Question

Suppose you have a choice between four bond portfolios: Portfolio A is composed of five 10-year bonds with a $1000 face value and annual coupons paying 9%, and five 5-year bonds with a $1000 face value and annual coupons paying 10%. Portfolio B is composed of ten 10-year coupon bonds with a $1000 face value with annual coupons paying 9%. Portfolio C is composed of five 10-year bonds with a face value of $1000 and coupons paying 9%, and a 10-year bond with a face value of $5000 and coupon paying 10%. Portfolio D is composed of a one 10-year $10,000 bond paying 9.25%. Which portfolio has the highest duration?

Answer 1

Portfolio A: 5 numbers of 10-year bonds @ 9% coupon + 5 numbers of 5-year bonds @ 10% coupon

Portfolio B: 10 numbers of 10-year bonds @ 9% coupon

Portfolio C: 5 numbers of 10-year bonds @ 9% coupon + 1 number of 10-year bond @10% coupon

Portfolio D: 1 number of 10-year bonds @ 9.25% coupon

Recall:

• All else being same, higher the coupon rate, lower is the duration.
• All else being same, lower the term to maturity, lower will be the duration.
• Duration of a portfolio of bonds = Weighted average duration of the individual bonds in the portfolio

Portfolio A has 5 years bond in it. These bonds will lower the weighted average duration. Hence, A will have the least duration.

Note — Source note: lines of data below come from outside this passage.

Al4SiO8 [P-1], temperature: 600
functional: Boltzmann equation in r2SCAN
mean lattice thermal conductivity in r2SCAN at 600 K: 7.7 W/(m K)
lattice thermal conductivity in its worst direction at 600 K by the Boltzmann equation in r2SCAN: 5.38 W/(m K)
ratio of the best direction's lattice thermal conductivity to the worst's at 600 K by the Boltzmann equation in r2SCAN: 2.01
mean width of the phonons, as a share of their frequency, at 600 K by the Boltzmann equation in r2SCAN: 2.30 %
share of the lattice thermal conductivity that is tunnelling between modes at 600 K by the Boltzmann equation in r2SCAN: 18.00 %

ilmenite-type MgGeO3 [R-3, rhombohedral], temperature: 600
functional: Boltzmann equation in r2SCAN
mean lattice thermal conductivity in r2SCAN at 600 K: 7.72 W/(m K)
lattice thermal conductivity in its worst direction at 600 K by the Boltzmann equation in r2SCAN: 6.63 W/(m K)
ratio of the best direction's lattice thermal conductivity to the worst's at 600 K by the Boltzmann equation in r2SCAN: 1.25
mean width of the phonons, as a share of their frequency, at 600 K by the Boltzmann equation in r2SCAN: 2.69 %
share of the lattice thermal conductivity that is tunnelling between modes at 600 K by the Boltzmann equation in r2SCAN: 8.60 %

rhombohedral MgHfO3 [R-3, rhombohedral], temperature: 600
functional: Boltzmann equation in r2SCAN
mean lattice thermal conductivity in r2SCAN at 600 K: 4.37 W/(m K)
lattice thermal conductivity in its worst direction at 600 K by the Boltzmann equation in r2SCAN: 4.36 W/(m K)
ratio of the best direction's lattice thermal conductivity to the worst's at 600 K by the Boltzmann equation in r2SCAN: 1.00
mean width of the phonons, as a share of their frequency, at 600 K by the Boltzmann equation in r2SCAN: 4.10 %
share of the lattice thermal conductivity that is tunnelling between modes at 600 K by the Boltzmann equation in r2SCAN: 12.00 %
bare Cu(111), ordered monolayer of the phosphonic acid C6H6F9O3P (R-PO(OH)2 → RPO3H* + ½ H2, R = 1H,1H,2H,2H-perfluorohexyl), 2.6 molecules per nm², 1 per cell
functional: optB88-vdW on rev-vdW-DF2 geometries
remark: this kind of calculation missed its lab check; such changes were mostly too negative; noisy by about 0.05 eV
change in work function on coating: -0.68 eV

Computed values

wurtzite ZnS by DFT-r2SCAN → rigidity modulus 35 GPa, modulus of elasticity in tension 92 GPa; vs experiment: shear modulus = 33.3 GPa (single crystal), Young's modulus = 87.3 GPa (single crystal)
intermetallic K3PdHg2 (space group Pnma, #62) by DFT-r2SCAN → rigidity modulus 7 GPa, modulus of elasticity in tension 17 GPa
RuH (space group Fm-3m) by DFT-r2SCAN → rigidity modulus 178 GPa, modulus of elasticity in tension 446 GPa
Hg8Sr8SeS15 (space group P1, #1) by DFT-r2SCAN → rigidity modulus 8 GPa, modulus of elasticity in tension 21 GPa
ZnBaB2O5 (space group C2, #5) by DFT-r2SCAN → rigidity modulus 25 GPa, modulus of elasticity in tension 66 GPa
Zr2AuIn (space group P4/mmm) by DFT-r2SCAN → rigidity modulus 45 GPa, modulus of elasticity in tension 121 GPa
Zr2Be2Pb (space group P4/mbm) by DFT-r2SCAN → rigidity modulus 79 GPa, modulus of elasticity in tension 193 GPa
KHCO3 (space group P21/c) by r²SCAN+rVV10 → rigidity modulus 12 GPa, modulus of elasticity in tension 31 GPa
PdPtGe2 (space group P21/m) by DFT-r2SCAN → rigidity modulus 60 GPa, modulus of elasticity in tension 158 GPa
bridgmanite (MgSiO3) (space group Pnma) by DFT-r2SCAN → rigidity modulus 177 GPa, modulus of elasticity in tension 432 GPa; vs experiment: shear modulus = 184.2 GPa (bridgmanite); MgSiO3 (phase not stated): Young's modulus = 90 GPa (ceramic)
InTeS2 (space group R-3m, #166) by r²SCAN+rVV10 → rigidity modulus 10 GPa, modulus of elasticity in tension 29 GPa
A-site-ordered perovskite Mn4Cu3CaO12 by DFT-r2SCAN → rigidity modulus 136 GPa, modulus of elasticity in tension 341 GPa
beta-Sn3Co by DFT-r2SCAN → rigidity modulus 47 GPa, modulus of elasticity in tension 109 GPa; vs experiment: Sn3Co (phase not stated): Young's modulus = 98 GPa
barium gallium selenide BaGa2Se4 (space group Cccm, #66) by DFT-r2SCAN → rigidity modulus 17 GPa, modulus of elasticity in tension 43 GPa
neodymium telluride Nd3Te2 (space group Pnma, #62) by DFT-r2SCAN → rigidity modulus 32 GPa, modulus of elasticity in tension 82 GPa
intermetallic Hf6RuPb2 (space group P-62m, #189) by DFT-r2SCAN → rigidity modulus 49 GPa, modulus of elasticity in tension 129 GPa
yttrium zirconium nitride Y3Zr2N4 (space group P-3m1, #164) by DFT-r2SCAN → rigidity modulus 75 GPa, modulus of elasticity in tension 194 GPa
GeF3 (space group Fm-3m, #225) by DFT-r2SCAN → rigidity modulus 19 GPa, modulus of elasticity in tension 53 GPa
cobalt germanide CoGe2 (space group Cmce, #64) by DFT-PBEsol → rigidity modulus 76 GPa, modulus of elasticity in tension 194 GPa
magnesium nickel oxide MgNi4O6 (space group Cmcm, #63) by DFT-r2SCAN → rigidity modulus 79 GPa, modulus of elasticity in tension 209 GPa
intermetallic LiLaBi2 (space group P4/nmm, #129) by r²SCAN+rVV10 → rigidity modulus 25 GPa, modulus of elasticity in tension 64 GPa
intermetallic MgPd6Cu2 (space group P42/mnm, #136) by DFT-r2SCAN → rigidity modulus 50 GPa, modulus of elasticity in tension 136 GPa
Ti2VIn (space group Cmcm) by DFT-r2SCAN → rigidity modulus 58 GPa, modulus of elasticity in tension 146 GPa
cerium nickel nitride Ce2NiN3 (space group Immm, #71) by DFT-r2SCAN → rigidity modulus 97 GPa, modulus of elasticity in tension 249 GPa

B, C & D all have 10 years maturity bonds. D has bonds @ 9.25% coupon. Higher coupon bonds will have lower duration. Hence, D's duration is lower than that of B & C.

B has all the bonds of 9% coupon while C has one bond of higher coupon (10%). The presence of this bond will lower the weighted average of the duration and hence C will have lower duration than B.

Hence, portfolio B has the highest duration.